Yes, but those can't be massive objects, they must each be pulses of light or something else with no mass. If you want to consider massive objects then see PAllen's and Nugatory's responses.

 thanks for the responses and sorry for the obvious mistake. Taking the ABC example, what if you took out the rocket launcher and it was just two rockets passing in opposite directions at the same speed, say 0.9c. If each rocket was observing the other, they'd be separating at 1.8c. How is this explained with relativity? I'll check out the separartion speeds and addition, very interesting, thanks again.

Recognitions:
 Quote by jumpin'jack thanks for the responses and sorry for the obvious mistake. Taking the ABC example, what if you took out the rocket launcher and it was just two rockets passing in opposite directions at the same speed, say 0.9c. If each rocket was observing the other, they'd be separating at 1.8c. How is this explained with relativity? I'll check out the separartion speeds and addition, very interesting, thanks again.
"passing in opposite directions at the same speed, say 0.9c"....

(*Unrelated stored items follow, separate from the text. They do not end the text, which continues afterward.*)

DFT results

rev-vdW-DF2 gives SiO* → O* + Si* on the Si-terminated (10-12) surface of NbSi2 (remark: the surface itself rearranges) a transition-state O–Si bond length for the bond being broken of 2.17 Å, an imaginary frequency of the transition state (magnitude, rigid slab) of 116 cm-1, a net QTAIM charge on the adsorbate in the transition state of -1.08 e and a zero-point energy correction to the forward activation energy of -0.02 eV.

rev-vdW-DF2 predicts that dissociation of adsorbed SiHOC(CH3)(CHC(CH3)(O)) into acac* and SiH* on Ru(10-15) (acac: acetylacetonate) (remark: the saddle has no imaginary mode on a rigid slab; a lower path, on which other bonds change too, may exist; the barrier may be far too high, as the path may not begin at the reactant's lowest pose; the saddle is mainly another motion than the bond's breaking) has a transition-state O–Si bond length for the bond being broken of 1.96 Å, a net QTAIM charge on the adsorbate in the transition state of -0.35 e and a zero-point energy correction to the forward activation energy of 0.04 eV.

rev-vdW-DF2 gives the splitting of SiCl3OH* into SiCl3* and OH* on the Mo3Si(110) surface with silicon as the outermost layer (remark: the barrier may be too low, as DFT didn't follow the whole path; DFT didn't follow the whole path) a transition-state O–Si bond length for the bond being broken of 2.38 Å, an imaginary frequency of the transition state (magnitude, rigid slab) of 95 cm-1, a net QTAIM charge on the adsorbate in the transition state of -0.89 e and a zero-point energy correction to the forward activation energy of -0.02 eV.

rev-vdW-DF2 predicts that the formation of SiH2* and hfac* from SiH2OC(CF3)(CHC(CF3)(O))* on the (211) facet of Rh (hfac: hexafluoroacetylacetonate) (remark: further bonds break past the saddle) has a transition-state O–Si bond length for the bond being broken of 2.27 Å, an imaginary frequency of the transition state (magnitude, rigid slab) of 48 cm-1, a net QTAIM charge on the adsorbate in the transition state of -0.47 e and a zero-point energy correction to the forward activation energy of -0.02 eV.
[isotropic Eliashberg theory in r2SCAN] intermetallic Ca4Cu (space group C2/m, no. 12): T_c (isotropic Migdal–Eliashberg) = 0.0 K
[isotropic Eliashberg theory in PBEsol] B2 YCd (space group Pm-3m, no. 221): T_c (isotropic Migdal–Eliashberg) = 0.2 K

DFT results

DFT-PBE gives Sc4AlInN6 (Pm, No. 6) (remark: doubtful: it includes the strain energy of another functional's geometry) an E_mix (ref. Sc2InN3 and Sc2AlN3, both P21/m) of 27.01 meV per atom.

compound; symmetry; system; expt.; functional; remark; calculated band gap [eV]
Sc₂Sn₂S₅; -; 2D form; -; DFT-PBEsol; doubtful: the gap is so narrow that the bands may be crossed or inverted; 0.0
SnCdSe₂; P3m1; -; -; DFT-HSE06; -; 1.2
osmium disulfide; Pa3̄; keeping the OsSe₂ lattice; unstrained OsS2 (Pa-3): optical gap 2.0 eV (298 K); DFT-PBEsol; -; 0.0
Pt₂SSeTe₂; P3m1; -; -; optB88-vdW; -; 0.0
C15 NbCr₂; Fd3̄m; (001) plane strained biaxially by +2.4%; -; PBE+SOC; -; 0.0
Cd₂ZnTe₃; Cmc2₁; (010) plane strained biaxially by +1%; -; PBE0@PBE; -; 2.2
InHgO; Cmme; -; -; DFT-PBE; -; 0.0
Pt₄SiHf₃; Pm; -; -; DFT-PBEsol; -; 0.0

That's 0.9c relative to WHAT? You need that third point in the middle, the guy with the rocket launcher, to define the point that they're each moving away from at .9c. Without that point, you don't have two speeds to add; you just have one speed, the speed of the spaceships relative to each other.

If the rocket launcher bothers you, we can think about it differently. I am standing still, and I see see a rocket off to my left and about 162,000 miles away, screaming towards me at .9c. And off to my right, there's another rocket also traveling towards me at .9c and about 162,000 miles away. Because something moving at .9c covers about 162,000 miles in a second, the two rockets will pass each other in opposite directions right under my nose in about one second and then apart in opposite directions, each moving at .9c relative to me.

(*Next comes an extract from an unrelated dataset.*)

Within DFT-r2SCAN, Rb2CuAgZn2Se4 (space group C2/m) (-1.6% uniaxial strain along [100]) (remark: without LO-TO splitting) is found to have a highest zone-center phonon frequency of 311 cm⁻¹. Within DFT-PBEsol, CaMn2P2 (space group P-3m1) (+1.5% uniaxial deformation along [0001]) (remark: without LO-TO splitting) is found to have a highest zone-center phonon frequency of 405 cm⁻¹. Hf2CoN (space group Cmcm) (-1.6% uniaxial deformation along [010]) was studied in DFT-PBEsol (remark: without LO-TO splitting), where its highest zone-center phonon frequency equals 513 cm⁻¹. Within rVV10, HfPtS4 (space group P-3m1) (remark: without LO-TO splitting) is found to have a highest zone-center phonon frequency of 323 cm⁻¹. YAg2 (space group I4/mmm) was studied in DFT-PBEsol (remark: without LO-TO splitting), where its highest zone-center phonon frequency equals 175 cm⁻¹. Within SG4, GeSi10C (space group P3m1) (remark: without LO-TO splitting) is found to have a highest zone-center phonon frequency of 720 cm⁻¹. Within DFT-PBEsol, NbRuPtCu (space group Pmmm) (remark: without LO-TO splitting) is found to have a highest zone-center phonon frequency of 222 cm⁻¹. Within DFT (LDA), InSnSb2 (space group Cmmm) (on the lattice of AuSnSb2) (remark: without LO-TO splitting) is found to have a highest zone-center phonon frequency of 159 cm⁻¹. Within DFT-PBEsol, TaWInC (space group P-6m2) (remark: without LO-TO splitting) is found to have a highest zone-center phonon frequency of 694 cm⁻¹. ZnBr3 (space group C2) was studied in DFT-r2SCAN (remark: without LO-TO splitting), where its highest zone-center phonon frequency equals 223 cm⁻¹. Within DFT-PBEsol, AlGaAsSb (space group R3m) (remark: without LO-TO splitting) is found to have a highest zone-center phonon frequency of 354 cm⁻¹. Within DFT-PBEsol, Cu2GeS3 (space group Imm2) (-0.75% uniaxial deformation along [010]) (remark: without LO-TO splitting) is found to have a highest zone-center phonon frequency of 390 cm⁻¹.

But that's .9c relative to me. Someone on one of the rockets will see me moving away at .9c and the other rocket moving away at .99995c (thanks to PAllen for doing the math). And if you want to take me out of the problem completely, then there's no .9c anywhere, just two rockets moving apart from each other at .99995c.

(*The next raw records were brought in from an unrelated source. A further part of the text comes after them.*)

* Zn6NiBa2 in P-3m1: r2SCAN ⟨V_Bader⟩(Ba) 28.5 Å^3, ⟨V_Bader⟩(Ni) 17.9 Å^3, ⟨V_Bader⟩(Zn) 22.7 Å^3
* InAuCuMg in F-43m: r2SCAN ⟨V_Bader⟩(Mg) 5.8 Å^3, ⟨V_Bader⟩(Cu) 17.4 Å^3, ⟨V_Bader⟩(Au) 26.8 Å^3, ⟨V_Bader⟩(In) 18.8 Å^3
* CuPtY in P-6m2: r2SCAN ⟨V_Bader⟩(Y) 14.9 Å^3, ⟨V_Bader⟩(Pt) 26.3 Å^3, ⟨V_Bader⟩(Cu) 16.5 Å^3
* Zn2Pd3La2 in C2/m: r2SCAN ⟨V_Bader⟩(La) 22.4 Å^3, ⟨V_Bader⟩(Pd) 22.1 Å^3, ⟨V_Bader⟩(Zn) 16.5 Å^3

At the r²SCAN level, WFeSi (tungsten iron silicide) in F-43m, No. 216 shows a computed band gap of 0.17 eV.
According to GW (G0W0 from r²SCAN), Hf2N2Te in C2/c (start: r²SCAN) has a computed band gap of 2.33 eV.
At the HSE06 level, KRu<sub>11</sub>O<sub>44</sub>(BrO<sub>3</sub>) in P1, No. 1 shows a computed band gap of 1.21 eV.
At the r²SCAN+D4 level, Ta3S in P4/nmm shows a computed band gap of 0.00 eV.
According to HSE06, Cl₆Mg₂Ru in C2/m, No. 12 has a computed band gap of 3.67 eV.
At the r²SCAN+rVV10 level, Mg2SnP2 in P-3m1 shows a computed band gap of 0.42 eV.
According to HSE06, BaSr<sub>2</sub>Mg<sub>2</sub>Cu<sub>2</sub>P<sub>4</sub> in P-3, No. 147 has a computed band gap of 1.01 eV.
At the r²SCAN level, Mg5Nb4O15 in P-3 shows a computed band gap of 3.79 eV.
DFT results

compound & symmetry & method & absorption of a small sphere in water (400 to 700 nm) [μm²/μm³] & absorption of a small sphere in water (700 to 1350 nm) [μm²/μm³] \\
\hline
PdMg₂Sr₂ & C2/c & r2SCAN & 40 & 5.1 \\
TiTa2Si2 & P4/mbm & r2SCAN & 14 & 4.1 \\
Mo₂BaH₈ & Cm & r2SCAN & 13 & 4.9 \\
CdCu₂Zr & Fm-3m & r2SCAN & 18 & 6.7 \\
HoPtBi & F-43m & r2SCAN & 10 & 2.5 \\
Y4AuTe3 & Cmmm & r2SCAN+rVV10 & 18 & 12 \\
Al₂Ca₂BaGe₂ & Immm & r2SCAN & 11 & 4.7 \\
Rh₄YCa₂Sb₃ & P-4m2 & r2SCAN & 17 & 7.1 \\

 A slightly different version of Nugatory's rocket launchers is for the rockets to leave at say 100,000 miles/sec, such that the combined speed is 200,000 miles/sec, which is faster than the speed of light. Only somebody riding the rocket will only see the other rocket moving at 155,000 miles/sec. At very near the speed of light, that Nugatory used, the man on the rocket still only sees the other rocket going very near the speed of light, not more. That's how the addition of velocities work.